*INSTRUCTIONS TO FOLLOW*:
According to the text on the Kingdom of Kush below, what was the Meroitic kingdom called in early Greek geography?

Kingdom of Kush

Kingdom of Kush
Kuluš
1070 BC–AD 350
Capital Kerma, Napata, Meroe
Languages Meroitic, Nubian languages, Egyptian[1]
Government Monarchy
History
   Established 1070 BC
  Capital moved to Napata 780 BC
  Capital moved to Meroe 591 BC
   Disestablished AD 350
Population
   Egyptian phase[2] est. 100,000 
   Meroite phase[2] est. 1,150,000 
Preceded by
Succeeded by
New Kingdom of Egypt
Nobatia
Makuria
Alodia
Aksumite Empire
Today part of  Sudan
 Egypt
 South Sudan

The Kingdom of Kush or Kush (/kʊʃ, kʌʃ/) was an ancient kingdom in Nubia, located at the confluences of the Blue Nile, White Nile and River Atbara in what is now Sudan and South Sudan.

The Kushite era of rule in Nubia was established after the Bronze Age collapse and the disintegration of the New Kingdom of Egypt. Kush was centered at Napata during its early phase. After King Kashta ("the Kushite") invaded Egypt in the 8th century BC, the Kushite emperors ruled as pharaohs of the Twenty-fifth dynasty of Egypt for a century, until they were expelled by the Assyrians under the rule of Esarhaddon.

During classical antiquity, the Kushite imperial capital was located at Meroe. In early Greek geography, the Meroitic kingdom was known as Aethiopia. The Kushite kingdom with its capital at Meroe persisted until the 4th century AD, when it weakened and disintegrated due to internal rebellion. The Kushite capital was eventually captured and burnt to the ground by the Kingdom of Aksum.

Name

Kush in hieroglyphs
k G1 S N25

.
k3š
Ku'sh

Head of a Kushite Ruler, ca. 716-702 B.C.E. Green schist, 2 3/4 x 2 1/16 x 2 9/16 in. (7 x 5.3 x 6.5 cm). Brooklyn Museum.

*RECORDS SHOWN*:
Calculated properties

r²SCAN+U run on cubic copper oxyselenite, temperature: 300 finished: 4-phonon to total scattering rate ratio τ_4ph⁻¹/τ_tot⁻¹ for heat-carrying modes (phonon BTE, r2SCAN+U, 300 K) = 34.5 %, phonon mean free path at 50% cumulative lattice thermal conductivity at room temperature (BTE, r2SCAN+U) = 5.9 nm
r²SCAN+U run on molybdenum trifluoride (P6_322), temperature: 300 finished: 4-phonon to total scattering rate ratio τ_4ph⁻¹/τ_tot⁻¹ for heat-carrying modes (phonon BTE, r2SCAN+U, 300 K) = 12.0 %, phonon mean free path at 50% cumulative lattice thermal conductivity at room temperature (BTE, r2SCAN+U) = 34.1 nm
r²SCAN+U run on ZrW3O8 (Pm-3m), temperature: 300 finished: 4-phonon to total scattering rate ratio τ_4ph⁻¹/τ_tot⁻¹ for heat-carrying modes (phonon BTE, r2SCAN+U, 300 K) = 2.4 %, phonon mean free path at 50% cumulative lattice thermal conductivity at room temperature (BTE, r2SCAN+U) = 53.9 nm
r²SCAN+U run on CrGeMoO6 (P4_2nm), temperature: 300 finished: 4-phonon to total scattering rate ratio τ_4ph⁻¹/τ_tot⁻¹ for heat-carrying modes (phonon BTE, r2SCAN+U, 300 K) = 2.5 %, phonon mean free path at 50% cumulative lattice thermal conductivity at room temperature (BTE, r2SCAN+U) = 112.8 nm, enhancement of lattice thermal conductivity by isotopic purification at room temperature (r2SCAN+U) = 3.2 %
r²SCAN+U run on Cu2Pd3O5 (Cccm), temperature: 300 finished: 4-phonon to total scattering rate ratio τ_4ph⁻¹/τ_tot⁻¹ for heat-carrying modes (phonon BTE, r2SCAN+U, 300 K) = 10.1 %, phonon mean free path at 50% cumulative lattice thermal conductivity at room temperature (BTE, r2SCAN+U) = 172.8 nm, enhancement of lattice thermal conductivity by isotopic purification at room temperature (r2SCAN+U) = 6.5 %
r²SCAN+U run on NiCoO2 (R-3m), temperature: 300, grain: 20 finished: 4-phonon to total scattering rate ratio τ_4ph⁻¹/τ_tot⁻¹ for heat-carrying modes (phonon BTE, r2SCAN+U, 300 K) = 7.0 %, phonon mean free path at 50% cumulative lattice thermal conductivity at room temperature (BTE, r2SCAN+U) = 53.5 nm
r²SCAN+U run on copper(II) gallate (I4_1/amd), temperature: 300 finished: 4-phonon to total scattering rate ratio τ_4ph⁻¹/τ_tot⁻¹ for heat-carrying modes (phonon BTE, r2SCAN+U, 300 K) = 19.1 %, phonon mean free path at 50% cumulative lattice thermal conductivity at room temperature (BTE, r2SCAN+U) = 6.6 nm, enhancement of lattice thermal conductivity by isotopic purification at room temperature (r2SCAN+U) = 0.3 %
r²SCAN+U run on MoBO3 (R-3c), temperature: 300 finished: 4-phonon to total scattering rate ratio τ_4ph⁻¹/τ_tot⁻¹ for heat-carrying modes (phonon BTE, r2SCAN+U, 300 K) = 3.1 %, phonon mean free path at 50% cumulative lattice thermal conductivity at room temperature (BTE, r2SCAN+U) = 94.6 nm
r²SCAN+U run on Pt2TiO6 (Pnnm) finished: 4-phonon to total scattering rate ratio τ_4ph⁻¹/τ_tot⁻¹ for heat-carrying modes (phonon BTE, r2SCAN+U, 300 K) = 5.7 %, phonon thermal conductivity over coefficient of linear thermal expansion (κ_ph/α) at room temperature from r2SCAN+U = 4.29 MW/m
r²SCAN+U run on Mg4NiO5 (R-3m), temperature: 300 finished: 4-phonon to total scattering rate ratio τ_4ph⁻¹/τ_tot⁻¹ for heat-carrying modes (phonon BTE, r2SCAN+U, 300 K) = 7.4 %, phonon mean free path at 50% cumulative lattice thermal conductivity at room temperature (BTE, r2SCAN+U) = 22.3 nm, enhancement of lattice thermal conductivity by isotopic purification at room temperature (r2SCAN+U) = 8.3 %
r²SCAN+U run on α-CoV2O6 (C2/m), temperature: 300 finished: 4-phonon to total scattering rate ratio τ_4ph⁻¹/τ_tot⁻¹ for heat-carrying modes (phonon BTE, r2SCAN+U, 300 K) = 9.2 %, phonon mean free path at 50% cumulative lattice thermal conductivity at room temperature (BTE, r2SCAN+U) = 7.9 nm
r²SCAN+U+rVV10 run on CrMoF6 (R-3), temperature: 300 finished: 4-phonon to total scattering rate ratio τ_4ph⁻¹/τ_tot⁻¹ for heat-carrying modes (phonon BTE, r2SCAN+U, 300 K) = 7.8 %, phonon mean free path at 50% cumulative lattice thermal conductivity at room temperature (BTE, r2SCAN+U) = 35.7 nm
r²SCAN+U run on Cu3WO6 (Pa-3), temperature: 300 finished: 4-phonon to total scattering rate ratio τ_4ph⁻¹/τ_tot⁻¹ for heat-carrying modes (phonon BTE, r2SCAN+U, 300 K) = 14.0 %, phonon mean free path at 50% cumulative lattice thermal conductivity at room temperature (BTE, r2SCAN+U) = 42.1 nm
r²SCAN+U run on spinel magnesium chromite, temperature: 300 finished: 4-phonon to total scattering rate ratio τ_4ph⁻¹/τ_tot⁻¹ for heat-carrying modes (phonon BTE, r2SCAN+U, 300 K) = 3.6 %, phonon mean free path at 50% cumulative lattice thermal conductivity at room temperature (BTE, r2SCAN+U) = 251.1 nm
r²SCAN+U run on Ti4V2O11 (P-1), temperature: 300 finished: 4-phonon to total scattering rate ratio τ_4ph⁻¹/τ_tot⁻¹ for heat-carrying modes (phonon BTE, r2SCAN+U, 300 K) = 7.8 %, phonon mean free path at 50% cumulative lattice thermal conductivity at room temperature (BTE, r2SCAN+U) = 24.4 nm
r²SCAN+U run on vanadium(II) fluoride (Pnma), temperature: 300 finished: 4-phonon to total scattering rate ratio τ_4ph⁻¹/τ_tot⁻¹ for heat-carrying modes (phonon BTE, r2SCAN+U, 300 K) = 11.0 %, phonon mean free path at 50% cumulative lattice thermal conductivity at room temperature (BTE, r2SCAN+U) = 26.4 nm
r²SCAN+U run on Mg6Ni3Mn2O12 (C2), temperature: 300 finished: 4-phonon to total scattering rate ratio τ_4ph⁻¹/τ_tot⁻¹ for heat-carrying modes (phonon BTE, r2SCAN+U, 300 K) = 3.5 %, phonon mean free path at 50% cumulative lattice thermal conductivity at room temperature (BTE, r2SCAN+U) = 53.4 nm
r²SCAN+U run on KNi2CoO6 (C2/c) finished: 4-phonon to total scattering rate ratio τ_4ph⁻¹/τ_tot⁻¹ for heat-carrying modes (phonon BTE, r2SCAN+U, 300 K) = 9.4 %
r²SCAN+U run on chromia (Immm), temperature: 300, grain: 20 finished: 4-phonon to total scattering rate ratio τ_4ph⁻¹/τ_tot⁻¹ for heat-carrying modes (phonon BTE, r2SCAN+U, 300 K) = 3.4 %, phonon mean free path at 50% cumulative lattice thermal conductivity at room temperature (BTE, r2SCAN+U) = 110.6 nm
r²SCAN+U run on MgNiO2 (P4/mmm), temperature: 300, grain: 20 finished: 4-phonon to total scattering rate ratio τ_4ph⁻¹/τ_tot⁻¹ for heat-carrying modes (phonon BTE, r2SCAN+U, 300 K) = 7.2 %, phonon mean free path at 50% cumulative lattice thermal conductivity at room temperature (BTE, r2SCAN+U) = 288.3 nm
r²SCAN+U run on NiHfO3 (R3c), temperature: 300 finished: 4-phonon to total scattering rate ratio τ_4ph⁻¹/τ_tot⁻¹ for heat-carrying modes (phonon BTE, r2SCAN+U, 300 K) = 4.0 %, phonon mean free path at 50% cumulative lattice thermal conductivity at room temperature (BTE, r2SCAN+U) = 124.2 nm
r²SCAN+U run on CuBe4O4F (P3m1) finished: 4-phonon to total scattering rate ratio τ_4ph⁻¹/τ_tot⁻¹ for heat-carrying modes (phonon BTE, r2SCAN+U, 300 K) = 10.4 %
r²SCAN+U run on MgVO2 (R-3m), temperature: 300 finished: 4-phonon to total scattering rate ratio τ_4ph⁻¹/τ_tot⁻¹ for heat-carrying modes (phonon BTE, r2SCAN+U, 300 K) = 14.9 %, phonon mean free path at 50% cumulative lattice thermal conductivity at room temperature (BTE, r2SCAN+U) = 35.9 nm
r²SCAN+U run on Mg2Mo3O8 (P6_3mc) finished: 4-phonon to total scattering rate ratio τ_4ph⁻¹/τ_tot⁻¹ for heat-carrying modes (phonon BTE, r2SCAN+U, 300 K) = 2.0 %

*FINISHED TASK*:
It was called Aethiopia.